Exercise directions:
According to the abstract of the patent on learned optimizers below, from which two things, at a minimum, is the optimizer input generated?

Selected text:
----

US-12619879-B2 - Training neural networks using learned optimizers

US12619879B2US 12619879 B2US12619879 B2US 12619879B2US-12619879-B2

Abstract

Methods, systems, and apparatus, including computer programs encoded on computer storage media, for training a neural network. One of the methods includes performing, using a plurality of training examples, a training step to obtain respective gradients of a loss function with respect to each of the parameters in the parameter tensors; obtaining a validation loss for a plurality of validation examples that are different from the plurality of training examples generating an optimizer input from at least the respective gradients and the validation loss; processing the optimizer input using an optimizer neural network to generate an output defining a respective update for each of the parameters in the parameter tensors of the neural network; and for each of the parameters in the parameter tensors, applying the respective update to a current value of the parameter to generate an updated value for the parameter.

Inventors

Luke Shekerjian Metz
Niruban Maheswaranathan
Christian Daniel Freeman
Benjamin Poole
Jascha Narain Sohl-Dickstein

Assignees

GOOGLE LLC

Dates

Publication Date: 20260505
Application Date: 20210921

Claims (20)

1 . A method of training a first neural network configured to perform a machine learning task by processing a network input in accordance with at least a set of parameter tensors each including a plurality of respective parameters to generate a network output for the machine learning task, the method comprising repeatedly performing operations comprising: performing, using a plurality of training examples, a training step to obtain respective gradients of a loss function for the machine learning task with respect to each of the parameters in the parameter tensors of the first neural network; obtaining a validation loss that measures a performance of the first neural network on the machine learning task for a plurality of validation examples that are different from the plurality of training examples used to obtain the respective gradients; processing an optimizer input that includes i) features derived from the respective gradients of the loss function for the machine learning task obtained using the training examples and ii) features that are computed from the validation loss that measures a performance of the first neural network on the plurality of validation examples that are different from the plurality of training examples using an optimizer neural network to generate an output defining a respective update for each of the parameters in the parameter tensors of the first neural network, wherein the respective updates automatically regularize the training of the first neural network and reduce time required to train the first neural network; and for each of the parameters in the parameter tensors, applying the respective update to a current value of the parameter to generate an updated value for the parameter.

----

Entries supplied:
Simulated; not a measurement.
{"formula": "NbRhSi", "space_group": "Pnma", "property": "plasma frequency and Fermi velocity", "method": {"name": "r²SCAN", "program": "The DFT code and BoltzTraP2 26.3.1", "known_error": "In our tests on 28 metals, its plasma frequencies missed the measured ones by 13% in the median and were mostly too high, most of all in the magnets Fe and FeSn, at 1.7 and 2.6 times the measured."}, "notes": ["BoltzTraP2 interpolated the bands from 1344 irreducible k-points. The sums over the Fermi surface are at 300 K, without spin–orbit coupling. The plasma frequency is Drude's, unscreened. All electrons are taken to have one mean free path λ, which isn't calculated. Correlations that make electrons heavier are left out."], "structure": {"cell": {"a": 6.413, "b": 3.747, "c": 7.306}, "sites": [["Nb", "4c", 0.025, 0.25, 0.1736], ["Rh", "4c", 0.1445, 0.25, 0.563], ["Si", "4c", 0.2693, 0.25, 0.876]], "relaxed_in": "r²SCAN", "starting_structure": "a measured one from the Crystallography Open Database"}, "values": {"plasma_frequency_eV": 1.75, "rms_fermi_velocity_1e5_m_per_s": 3.02, "resistivity_times_mean_free_path_1e-16_ohm_m2": 50.7, "lowest_plasma_frequency_eV": 1.64, "highest_plasma_frequency_eV": 1.95, "resistivity_times_mean_free_path_along_best_axis_1e-16_ohm_m2": 41.4, "resistivity_times_mean_free_path_along_worst_axis_1e-16_ohm_m2": 57.8}, "ground_state": {"method": "r²SCAN", "program": "dft", "energy_above_hull_meV_per_atom": 0, "magnetic_order": "none"}, "notes_on_the_results": {"notes": ["The plasma frequency is 1.95 eV along b, 1.64 along c and 1.64 along a, with a root mean square of 1.75.", "The resistivity times λ is 41.4 × 10⁻¹⁶ Ω m² along b, 56.4 along c and 57.8 along a, with a harmonic mean of 50.7."]}, "run_times": {"this_property": ["r²SCAN single point with band energies, 8 runs (12 atoms, 270 k-points): from 11 s (bands at 90 k-points) to 36 s (bands at 672 k-points) on 16 vCPUs (AMD EPYC), summing to 2.7 min.", "BoltzTraP2, band interpolation and Boltzmann transport, 4 runs (12 atoms): from 3 s (6 bands, 212 irreducible k-points) to 7 s (7 bands, 1,344 irreducible k-points) on 4 vCPUs (AMD EPYC), summing to 19 s.", "Together these used 44 vCPU-minutes."]}}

predicting none (1.04 against 0.54 J/m²). The dipole is unchecked. Where two metals' barriers were calculated to differ by 0.65 eV or more, the measured difference was typically a third of that, so a ranking of metals is the calculation's, and may not hold in real contacts. The 25 electron barriers that were calculated at 0.6 eV or less, with 1.5 eV or more for holes, were 0.5 eV too low on average. About a fifth of the library was added after this comparison: most of its magnets, ordered alloys and semimetals, every crystal of over 24 atoms, and those with Pr, Nd or a noble gas. Eleven electron barriers with those metals, seven of them Cr's, were then 0.77 eV off, or 0.43 without Cr on BN, which was 2.2 eV too low. Three more were stopped unfinished.", "properties": {"electron barrier": {"bar": "missed, with an error in a change of substrate of 0.63 eV, against a bar of 0.40 and 1.31 for predicting no change", "least_change_taken_as_resolved": "0.65 eV"}, "hole barrier": {"bar": "missed, with an error in a change of substrate of 0.80 eV, against a bar of 0.40 and 1.71 for predicting no change", "least_change_taken_as_resolved": "0.8 eV"}}, "failed": {"a barrier's change between two metals on one substrate": "an error of 0.44 eV, against a bar of 0.40 and 0.38 for predicting no change", "work of separation": "an error in a change of 1.04 J/m², against a bar of 0.45 and 0.54 for predicting no change"}}, "known_limit": "Against measurements of liquid metals on crystals with a gap, this method's works of separation did worse than predicting no change. They are those of ideal, clean faces, and can be many times the measured ones, above all on diamond, SiC and nitrides. Our DFT code often warns that a k-mesh, which is shifted off Γ, lacks the crystal's symmetry. For 107 bulk crystals with that warning, the HSE06 gaps were within 0.1 eV of VASP's. Its effect on the slabs is untested.", "warnings": ["Nothing tests how far the two crystals would react in time, or whether this interface could be grown. Other faces, endings or oxygen contents can give very different values."], "caution": "Some of these results are doubtful; see the notes after them.", "substrate": {"formula": "SiSe2", "space_group": "Ibam", "lattice_lengths_A": [6.008, 9.642, 5.851], "face": "(110)", "cells_in_the_ending": 1, "outer_planes_before_relaxing": "Se, Se at 1.3 Å, Si₂ at 1.7 Å, Se at 2.2 Å", "on_the_relaxed_bare_face": "each element's outermost atom lies at a depth of 0.0 Å for Se and 1.7 Å for Si", "hse06_gap_eV": 2.66, "r2scan_rvv10_gap_without_spin_orbit_coupling_eV": 2.04, "spin_orbit_coupling_included": true, "bare_ionisation_energy_eV": 6.19, "bare_electron_affinity_eV": 3.53}, "film": {"formula": "IrO2", "space_group": "P4_2/mnm", "lattice_lengths_A": 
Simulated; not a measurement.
{"material": "A free film of monoclinic (P2₁/c) HfO2 with (001) faces, 6 layers of cations thick, at its crystal's own lattice, with 4 × (H2O taken up) on each face of the cell", "series": ["A free film of monoclinic (P2₁/c) HfO2 with (001) faces, 6 layers of cations thick, at its crystal's own lattice, with both faces ended alike. What changes is the ending.", "A free film of monoclinic (P2₁/c) HfO2 with (001) faces, 6 layers of cations thick, at its crystal's own lattice, with n × (H2O taken up) on each face of the cell. What changes is the number n.", "A free film of a compound in the phase monoclinic (P2₁/c) with (001) faces, 6 layers of cations thick, at its crystal's own lattice, with 4 × (H2O taken up) on each face of the cell. What changes is the compound.", "A free film of HfO2 with faces that come from the fluorite cube's {100}, 6 layers of cations thick, at its crystal's own lattice, with 4 × (H2O taken up) on each face of the cell. What changes is the phase and its face."], "method": "Plane-wave PAW DFT in VASP 6.6.1, with static nuclei and a 600 eV cutoff, on a neutral periodic film of Hf12O32H16 with 14 Å of vacuum and a dipole correction. It was cut from the crystal's r²SCAN+rVV10 structure (indexed on a cell of 5.087, 5.183 and 5.249 Å at 90.0°, 99.3° and 90.0°), with a face of 5.087 × 5.183 Å at 90.0°. Energies are on a 2×2 k-mesh that is shifted off Γ. Levels are on a 2×2 one with Γ, which can miss a band's edge, and so are HSE06's energies, as differences from r²SCAN+rVV10's. One-shot HSE06 is HSE06's energy and levels on r²SCAN+rVV10's orbitals, without self-consistency. There is no vibrational energy, substrate or electrode. The learned potential PET-MAD, with an electrostatic term of ours, relaxed 471 arrangements of a face on 1 cut between the layers of cations, with the inside held, and then 29 whole films. With its steps, r²SCAN+rVV10 relaxed 2 structures, and this is the lowest that keeps the phase. The others ended +0.17 eV from it. No larger cell was searched, and no other phase unless the film fell into it. Every atom was free, with no symmetry. The other functionals' values are single points on that structure and on its crystal's. By our own marks, a film keeps its phase if at most a twentieth of its middle layers' bonds break, as few are new, and as vectors they lie within 0.42 Å of the crystal's on average.", "known_errors": ["r²SCAN+rVV10's adsorption energies of water, with no vibrations, against 10 heats measured on oxides' powders: 39% off on average (our mark is 25%), and 10 are too large in size; the changes between them are 60% off (mark 50%), and 26 of 33 go the right way. This missed our marks.", "r²SCAN+rVV10's adsorption energies of water and ammonia, with no vibrations, against 6 from thermal desorption off single faces of TiO2 and MgO: 24% off on average (our mark is 25%), and 5 are too large in size; the changes between them are 40% off (mark 50%), and 6 of 6 go the right way. This met our marks.", "r²SCAN+rVV10's surface energies with water, against 7 measured on powders: 62% off on average (our mark is 25%), and 0 are too large in size; the changes between them are 92% off (mark 50%), and 14 of 17 go the right way. This missed our marks.", "The crystals' ionisation energies in HSE06, one-shot or self-consistent, against 9 from photoemission on oxides and GaN: 7% off on average (our mark is 10%), and 3 are too large in size; the changes between them are 71% off (mark 50%), and 24 of 27 go the right way. This missed our marks.", "A search with twice the effort, from another seed, found a lower form, by over 0.02 J/m², in 4 of 34 films with an ending or moved ions that keep their phase. The largest gain was 0.09 J/m², or 8% of their mean surface energy.", "With hydrogen on the faces, the levels depend on which of several nearly tied arrangements is lowest. In 33 of our first 94 watered films with several forms, those within 0.1 eV of each other differed by over 0.5 eV in the vacuum's step, and by up to 1.9 eV, or 30% of an ionisation energy.", "In PBEsol, Quantum ESPRESSO's energies for each area differ from VASP's by 1.1% on average, in 77 of our bare films.", "On average over the 348 of our bare HfO2 films that had both, one-shot HSE06 differs from self-consistent HSE06 by 0.3% in the energy for each area, +0.05 eV (+0.6%) in the ionisation energy and +0.13 eV (+2.4%) in the gap.", "Another code, our DFT code, with its own PAW files, puts the polar, antipolar and tetragonal crystals' r²SCAN+rVV10 energies over the monoclinic's within 2.1 meV per cation of VASP's, and within 3.5%."], "doubts": ["Some of these results are doubtful; see the notes after them."], "thickness_at_the_crystal's_density_nm": 1.55, "r²SCAN+rVV10_phase": "Of the 42 bonds that its middle has as cut, it has broken 0, and it has made 0 new. As vectors they lie 0.01 Å from the crystal's. The coordination there is 6.8. So it keeps its phase.", "energies": {"about": "The film's energy over that of its crystal and the gases, for the area of its two faces, so it's their mean. The cell takes up 8 H2O, as free molecules at 0 K.", "surface_energy_J_per_m2": {"r²SCAN+rVV10": -1.041, "r²SCAN": -0.946, "PBEsol": -1.082, "LDA": -1.768, "one-shot HSE06": -0.663, "HSE06": -0.676}, "the_compound's_usual_phase": "monoclinic (P2₁/c)", "the_film's_energy_over_that_phase's_crystal_and_the_gases_meV_per_cation": {"r²SCAN+rVV10": -285.4, "r²SCAN": -259.5, "PBEsol": -296.8, "LDA": -484.8, "one-shot HSE06": -181.8, "HSE06": -185.4}, "coverage": "15.17 × (H2O taken up) per nm²", "energy_of_the_change_from_the_bare_film_eV": {"for": "each (H2O taken up)", "r²SCAN+rVV10": -1.265, "r²SCAN": -1.116, "PBEsol": -1.144, "LDA": -1.545, "one-shot HSE06": -0.938, "HSE06": -0.941, "methods_agree_on_the_sign": "yes"}}, "r²SCAN+rVV10_stress": {"about": "The film's stress beyond its crystal's, as the mean of its two faces. It's positive where a face would shrink, and x is along the cell's first axis.", "surface_stress_N_per_m": {"xx": -0.55, "yy": 0.35, "xy": 0.19}}, "levels_eV": {"the_top's_vacuum_over_the_bottom's": {"r²SCAN+rVV10": -0.01, "r²SCAN": -0.01, "PBEsol": -0.01, "LDA": -0.01, "HSE06": -0.01}, "about_the_edges": "Against the vacuum beside each face. The film's own edges are its last filled and first empty levels, wherever in the film they lie. The crystal's edges are those of the bulk, placed by the mean potential at the middle layers' cations, so they leave out surface states and confinement.", "the_film's_own_edges": {"r²SCAN+rVV10": {"top": {"ionisation_energy": 6.79, "electron_affinity": 2.13}, "bottom": {"ionisation_energy": 6.8, "electron_affinity": 2.14}, "gap": 4.67}, "one-shot HSE06": {"top": {"ionisation_energy": 7.54, "electron_affinity": 1.66}, "bottom": {"ionisation_energy": 7.55, "electron_affinity": 1.67}, "gap": 5.88}, "HSE06": {"top": {"ionisation_energy": 7.54, "electron_affinity": 1.75}, "bottom": {"ionisation_energy": 7.55, "electron_affinity": 1.77}, "gap": 5.78}}, "the_crystal's_edges": {"r²SCAN+rVV10": {"top": {"ionisation_energy": 6.73, "electron_affinity": 2.17}, "bottom": {"ionisation_energy": 6.74, "electron_affinity": 2.19}, "gap": 4.55}, "one-shot HSE06": {"top": {"ionisation_energy": 7.46, "electron_affinity": 1.71}, "bottom": {"ionisation_energy": 7.48, "electron_affinity": 1.72}, "gap": 5.76}, "HSE06": {"top": {"ionisation_energy": 7.47, "electron_affinity": 1.81}, "bottom": {"ionisation_energy": 7.48, "electron_affinity": 1.82}, "gap": 5.66}}, "change_in_the_crystal's_ionisation_energy_from_the_bare_film_as_the_faces'_mean": {"r²SCAN+rVV10": -1.05, "one-shot HSE06": -1.05, "HSE06": -1.03, "methods_agree_on_the_sign": "yes"}}, "r²SCAN+rVV10_structure": {"about": "Coordinations are Hoppe's effective ones, with their weighted bond lengths. An anion's charge is Bader's, with its hydrogens'. A face's anions are those down to 1.2 Å under its outer layer of cations.", "space_group_within_0.05_A": "P-1", "its_cut_leaves_two_like_faces": true, "the_crystal": {"coordination": 6.8, "bond_A": 2.125, "bader_charge_e": 2.65, "anions": ["4 O on 3 cations at 2.08 Å, -1.30 e", "4 O on 4 cations at 2.19 Å, -1.35 e"]}, "layers_of_cations_from_the_top": {"coordination": [6.7, 6.7, 6.8, 6.8, 6.7, 6.7], "bond_A": [2.126, 2.124, 2.125, 2.125, 2.124, 2.126], "bader_charge_e": [2.66, 2.65, 2.65, 2.65, 2.65, 2.66]}, "spacings_between_them_A": [2.61, 2.589, 2.593, 2.589, 2.61], "their_changes_from_the_crystal's_percent": [0.8, 0.0, 0.1, 0.0, 0.8], "each_face's_anions_and_any_foreign_ones_inside": {"top": ["1 O on 2 cations at 2.03 Å, -1.28 e", "1 O on 3 cations at 2.09 Å, -1.31 e", "2 OH on 2 cations at 2.17 Å, -0.69 e", "2 OH2 on 0 cations, -0.00 e", "1 OH2 on 1 cation at 2.28 Å, +0.01 e"], "bottom": ["1 O on 2 cations at 2.03 Å, -1.28 e", "1 O on 3 cations at 2.09 Å, -1.31 e", "2 OH on 2 cations at 2.17 Å, -0.69 e", "2 OH2 on 0 cations, -0.00 e", "1 OH2 on 1 cation at 2.28 Å, +0.01 e"]}, "cell_A": [[5.087, 0.0, 0.0], [0.0, 5.183, 0.0], [0.0, 0.0, 34.8]], "fractional_positions": {"H": "0.2288 0.5204 0.7994; 0.1640 0.0183 0.7986; 0.5955 0.7930 0.7720; 0.8434 0.9792 0.7655; 0.2011 0.1994 0.7640; 0.2438 0.6993 0.7633; 0.5352 0.3969 0.7348; 0.0542 0.0116 0.7093; 0.1050 0.9933 0.2908; 0.6242 0.6077 0.2652; 0.9150 0.3048 0.2367; 0.9586 0.8047 0.2360; 0.3159 0.0251 0.2345; 0.5635 0.2116 0.2280; 0.9956 0.9857 0.2014; 0.9299 0.4836 0.2006", "O": "0.2941 0.6870 0.7909; 0.0865 0.1704 0.7865; 0.7207 0.8576 0.7528; 0.4036 0.2799 0.7251; 0.2623 0.7692 0.7164; 0.9373 0.1523 0.6996; 0.8026 0.6530 0.6750; 0.4609 0.2365 0.6518; 0.3635 0.7564 0.6449; 0.0160 0.3482 0.6248; 0.8929 0.8456 0.5992; 0.5465 0.2620 0.5773; 0.4465 0.7443 0.5713; 0.0972 0.1611 0.5503; 0.9781 0.6607 0.5243; 0.6297 0.2439 0.5030; 0.5297 0.7615 0.4970; 0.1814 0.3446 0.4756; 0.0622 0.8442 0.4497; 0.7129 0.2608 0.4287; 0.6129 0.7431 0.4227; 0.2666 0.1592 0.4007; 0.1432 0.6565 0.3752; 0.7957 0.2484 0.3551; 0.6984 0.7682 0.3482; 0.3568 0.3519 0.3250; 0.2218 0.8526 0.3005; 0.8969 0.2356 0.2836; 0.7558 0.7249 0.2749; 0.4384 0.1470 0.2473; 0.0731 0.8338 0.2135; 0.8644 0.3171 0.2091", "Hf": "0.5707 0.9552 0.6928; 0.1586 0.4741 0.6806; 0.6720 0.5414 0.6180; 0.2373 0.0455 0.6054; 0.7534 0.9608 0.5435; 0.3220 0.4617 0.5310; 0.8374 0.5436 0.4690; 0.4061 0.0444 0.4565; 0.9221 0.9595 0.3946; 0.4874 0.4636 0.3821; 0.0007 0.5307 0.3194; 0.5885 0.0495 0.3072"}}, "notes_on_the_results": {"doubts": ["Some of its molecules are on no cation, and can turn at little cost, so its levels and the vacuum's step are those of just one of many nearly tied arrangements."]}, "run_times": ["a crystal's r²SCAN+rVV10 relaxation in VASP, with steps from PET-MAD (12 atoms): 473 s on 16 vCPUs (AMD EPYC).", "a search of the faces with the learned potential PET-MAD, 4 runs (36 to 60 atoms): 132 to 582 s each on 16 vCPUs (AMD EPYC, Intel Xeon).", "a film's r²SCAN+rVV10 relaxation in VASP, with steps from PET-MAD, 3 runs (36 to 60 atoms): 544 to 667 s each on 16 vCPUs (AMD EPYC, Intel Xeon).", "a film's single points in VASP, in r²SCAN+rVV10, r²SCAN, PBEsol and the LDA, with Bader's charges by critic2, 2 runs (36 to 60 atoms): 559 to 929 s each on 16 vCPUs (AMD EPYC).", "a film's one-shot HSE06 single point in VASP, after one in r²SCAN+rVV10, 2 runs (36 to 60 atoms): 265 to 546 s each on 16 vCPUs (AMD EPYC).", "a film's HSE06 single point in VASP, after one in r²SCAN+rVV10, 2 runs (36 to 60 atoms): 1,629 to 1,855 s each on 32 vCPUs (Intel Xeon).", "a crystal's single points in VASP, in r²SCAN+rVV10, r²SCAN, PBEsol and the LDA, with Bader's charges by critic2 (12 atoms): 188 s on 8 vCPUs (AMD EPYC).", "a crystal's one-shot HSE06 single point in VASP, after one in r²SCAN+rVV10, 2 runs (12 atoms): 135 to 137 s each on 8 vCPUs (AMD EPYC).", "a crystal's HSE06 single point in VASP, after one in r²SCAN+rVV10 (12 atoms): 495 s on 16 vCPUs (AMD EPYC).", "a crystal's single points in VASP, in r²SCAN+rVV10, r²SCAN, PBEsol and the LDA, with Bader's charges by critic2 (12 atoms): 176 s on 16 vCPUs (AMD EPYC).", "a crystal's HSE06 single point in VASP, after one in r²SCAN+rVV10 (12 atoms): 583 s on 32 vCPUs (AMD EPYC).", "a film's r²SCAN+rVV10 single point in VASP, as a triplet (36 atoms): 934 s on 16 vCPUs (AMD EPYC).", "a molecule's r²SCAN+rVV10 relaxation in VASP, and its single points in the other functionals (3 atoms): 457 s on 16 vCPUs (AMD EPYC)."]}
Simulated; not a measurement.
{"formula": "La2MgGa7", "space_group": "P-4m2", "property": "optical response and colour of a metal", "method": {"name": "r²SCAN", "program": "dft", "known_error": "In our tests on 21 metals, its reflectance near 633 nm missed the measured one by 4 percentage points in the median, but by 19 to 28 in copper, TiN and AuAl₂, and in an earlier test by 38 in VN."}, "notes": ["The spectrum is that of independent particles, without local fields or spin–orbit coupling. The free electrons' damping isn't calculated, but taken as 0.1 eV. The transitions between bands are smeared by 0.1 eV, and their lifetimes, which would smooth peaks and dips, are left out.", "A reflectance is a flat surface's at normal incidence, and the colour is that of its mirror reflection in daylight. They and ε are means over polarisations. The film is free-standing and has that mean ε, and the sunlight is AM1.5G. The sphere is far smaller than the wavelength, and a value for a range is a mean over photon energy. The dip is the lowest clear local minimum from 390 to 750 nm, and its place is only rough.", "r²SCAN misplaces the f levels of La, so the transitions from or to them are unreliable.", "The lowest plasmon is taken as the first energy at which ε₁ rises through zero with an ε₂ under 2, or under 5 if that zero is sharp. The strongest peak of energy loss can lie far higher. Over 8 eV ε₁ often grazes zero, so the plasmon can be many eV wide, and another zero could have counted. Its energy hasn't been tested against measurement."], "structure": {"cell": {"a": 4.391, "c": 10.779}, "sites": [["La", "2g", 0, 0.5, 0.2591], ["Mg", "1a", 0, 0, 0], ["Ga", "1b", 0.5, 0.5, 0], ["Ga", "1c", 0.5, 0.5, 0.5], ["Ga", "1d", 0, 0, 0.5], ["Ga", "2g", 0, 0.5, 0.6281], ["Ga", "2g", 0, 0.5, 0.8582]], "relaxed_in": "r²SCAN", "starting_structure": "a calculated one from the Alexandria database"}, "values": {"unscreened_plasma_energy_of_free_electrons_eV": 4.17, "least_unscreened_plasma_energy_over_polarisations_eV": 4.11, "polarisation_of_plasmon_and_onset": "none, as they are those of the mean ε", "lowest_plasmon_eV": 13.34, "interband_onset_eV": null, "reflectance_percent": {"450 nm": 61, "550 nm": 60, "633 nm": 59, "650 nm": 59}, "permittivity_at_633_nm": {"ε1": 0.22, "ε2": 28}, "dip_in_reflectance": {"wavelength_nm": 720, "reflectance_percent": 58}, "interband_ε2": {"0.5 eV": 83, "0.75 eV": 50, "1 eV": 37, "1.25 eV": 34, "1.5 eV": 30, "2 eV": 28, "3 eV": 19, "5 eV": 7.3}, "colour_CIELAB": {"L*": 82, "a*": 0, "b*": -1, "C*": 1}, "sunlight_absorbed_by_an_opaque_piece_percent": 37, "daylight_through_a_10_nm_film_percent": 16, "width_of_hyperbolic_range_eV": 0.0, "absorption_of_a_small_sphere_in_water_um2_per_um3": {"400 to 700 nm": 11, "700 to 1350 nm": 4.5}, "mean_interband_ε2_from_800_to_2500_nm": 43}, "ground_state": {"method": "r²SCAN", "program": "dft", "energy_above_hull_meV_per_atom": 21, "magnetic_order": "none"}, "notes_on_the_results": {"notes": ["The free electrons' plasma energy is 4.17 eV (4.2 across c and 4.1 along c). The mean ε₁ first rises through zero at 1.68 eV, but with an ε₂ of 27 that is too damped to count as a plasmon. The lowest zero that is sharp, or has little loss, is the plasmon at 13.34 eV.", "The mean ε₂ of the transitions between bands is already over 1 at 0.3 eV, the lowest energy that is looked at, so no onset is given. A clear window, in which it stays under 1 just above the plasmon, is looked for only where the plasmon lies under 5 eV.", "At 633 nm, by axis, ε is 0.98 + 29i across c and −1.3 + 27i along c.", "The absorption of a small sphere of it in water has no strong, clear peak between 0.5 and 5 eV, but rises to 66 μm² per μm³ by 5 eV. The sphere's plasmon needs ε₁ near −3.5 and a small ε₂.", "From 1.68 eV to 2.01 eV, ε₁ is negative for one polarisation and positive for another. But to count as hyperbolic it has to be larger in size than ε₂ in both, and no such range is 0.05 eV wide. Within that stretch it comes nearest at 1.93 eV, where ε is 1.3 + 29i across c and −1.2 + 27i along c."]}, "run_times": {"this_property": ["r²SCAN single point with independent-particle optics (10 atoms, 294 k-points, 147-point k-mesh for the optics, 147 bands, k·p interpolation between the k-points): 82 s on 4 vCPUs (AMD EPYC)."]}}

----

Solution to this exercise:
The validation loss and the respective gradients of the loss function.